Welker reveals that he has never had any formal acting lessons, having been trained on the job. Moreover, he says, "I didn't like acting schools for on-camera or off-camera. I always felt that that would tend to interfere with your basic instincts. If your instincts weren't correct, you know that on your own.

"If you got some teacher piddling with you, then you really start worrying about, 'Gee, I'd better not do it that way because it'll be wrong.' What's ‘wrong?’

"I think, technically, if you don't know how to perform in front of a microphone or how to use a microphone, you learn those things with time.

"If I was going to recommend something to somebody, I'd say, 'Stay away from acting coaches. Stay away from classes. Go for the plays. Read for everything that you can get your hands on, and work. Go to the middle theater and go to auditions. Just let yourself come out.’

"Voiceover classes are a different deal, because you can learn technique, how to work on a mike, how to use your voice, as opposed to how to act. As soon as somebody tells you how to act, then I would say, 'Get a bus ticket out of town.'"
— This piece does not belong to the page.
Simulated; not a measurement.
{"formula": "BaScPt2Ga2", "space_group": "P-3m1", "property": "orbital make-up of the electronic states", "method": {"name": "r²SCAN, with Löwdin's projections of the states", "program": "our DFT code", "known_error": "In our tests on 61 crystals, our DFT code and VASP agreed within 0.05 eV on a centre and 1 point on a share nine times in ten, but another choice of orbitals often changes a share by 10 to 60% of itself, and typically moves a centre by 0.1 eV, or by 0.3 for an early metal's d and 0.7 for a metal's p."}, "notes": ["Our DFT code projects the states on free atoms' orbitals, made orthogonal by Löwdin's method, and our own script averages over energy, so counts and shares are approximate.", "A shell's centre is the mean energy of the middle 80% of its filled states, over all its element's atoms, and its marks are the means around their 10% and 90% points. Its count includes its share of the bonds, so a formally empty shell has one too.", "Energies are from the Fermi level, and states are counted down to −12 eV, or −17 for Ba 5p, Sc 3d, Ga 4s and Ga 4p. A shell may have gaps between its marks, so its centre is a mean and needn't be a level. Weight in a distant band can pull a mark far out, and the centre too.", "Densities of states are of both spins, and are converged to about 5%, except beside narrow peaks and in dips. Those at the Fermi level are averaged over about 0.1 eV, so beside a steep edge they take in its tail.", "The rest of the states lies in shells that aren't named, such as most elements' outer s, or in no orbital, as between the atoms. Most metals' empty p shells aren't projected on, so their neighbours' counts and shares take in part of that weight.", "The empty d shell of Ba is projected on for the shares, and not for the counts.", "The d shells of Ba and Sc are wide enough to take in part of the neighbours' states, so their weight in the filled states and at the Fermi level can be too high.", "These states are calculated without spin–orbit coupling, which would split Ba 5p and Pt 5d."], "structure": {"cell": {"a": 4.428, "c": 7.741}, "sites": [["Ba", "1a", 0, 0, 0], ["Sc", "1b", 0, 0, 0.5], ["Pt", "2d", "1/3", "2/3", 0.3218], ["Ga", "2d", "1/3", "2/3", 0.6821]], "relaxed_in": "r²SCAN", "starting_structure": "a calculated one from the Alexandria database"}, "values": {"filled_shells": {"Ba 5p": {"electrons_per_atom": 6.0, "centre_eV": -13.67, "lower_mark_eV": -13.9, "upper_mark_eV": -13.3}, "Sc 3d": {"electrons_per_atom": 1.8, "centre_eV": -2.57, "lower_mark_eV": -6.4, "upper_mark_eV": -0.3}, "Pt 5d": {"electrons_per_atom": 9.0, "centre_eV": -3.41, "lower_mark_eV": -4.8, "upper_mark_eV": -2.3}, "Ga 4s": {"electrons_per_atom": 1.4, "centre_eV": -6.47, "lower_mark_eV": -8.5, "upper_mark_eV": -1.8}, "Ga 4p": {"electrons_per_atom": 2.5, "centre_eV": -2.75, "lower_mark_eV": -6.0, "upper_mark_eV": -0.3}}, "states_at_the_fermi_level_per_eV_per_atom": 0.52, "mean_states_per_eV_per_atom_in_ranges_from_the_fermi_level": {"−1.5 to 0 eV": 0.44, "−0.3 to 0 eV": 0.55, "0 to 0.3 eV": 0.74, "0 to 1.5 eV": 0.51}, "shares_at_the_fermi_level_percent": {"Ga 4p": 42, "Sc 3d": 21, "Pt 5d": 14, "Ba 5d": 13, "Ga 4s": 2, "the rest": 9}, "states_at_the_fermi_level_per_eV_per_atom_of_its_element": {"Ba 5d": 0.39, "Sc 3d": 0.67, "Pt 5d": 0.21, "Ga 4s": 0.029, "Ga 4p": 0.65}}, "ground_state": {"method": "r²SCAN", "program": "our DFT code", "energy_above_hull_meV_per_atom": 9, "magnetic_order": "none"}, "notes_on_the_results": {"notes": ["Within 1.5 eV of the Fermi level the density of states, per eV and atom and averaged over about 0.1 eV, is highest (0.81) at +0.25 eV. It stays above half of that from −0.78 to +0.62 eV. Within 1.5 eV of the Fermi level it is lowest (0.24) at −1.30 eV."]}, "run_times": {"this_property": ["Our DFT code, r²SCAN single point with density of states, 2 runs (6 atoms, 405 k-points, 2,601-point k-mesh for the density of states): 12 to 16 s each on 16 vCPUs (AMD EPYC).", "Of these, the runs added for the analysis of the shells (methods run: r²SCAN) used 3.2 vCPU-minutes.", "Of these, the runs added for the analysis of the Fermi level (methods run: r²SCAN) used 4.3 vCPU-minutes.", "A calculation may also rest on runs that weren't added for it."]}}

Once a budding young actor feels he's ready to "break in," Welker advises preparing a demo tape.

"The first step would be to get a demo tape. It doesn't have to be slick. It should sound professional, though. Don't just use a hand-held tape recorder. Make it so it's legible to the ear. If you can do a tape that shows your versatility and your sound, it doesn't have to be your final demo tape. It just has to be an introduction to your agent.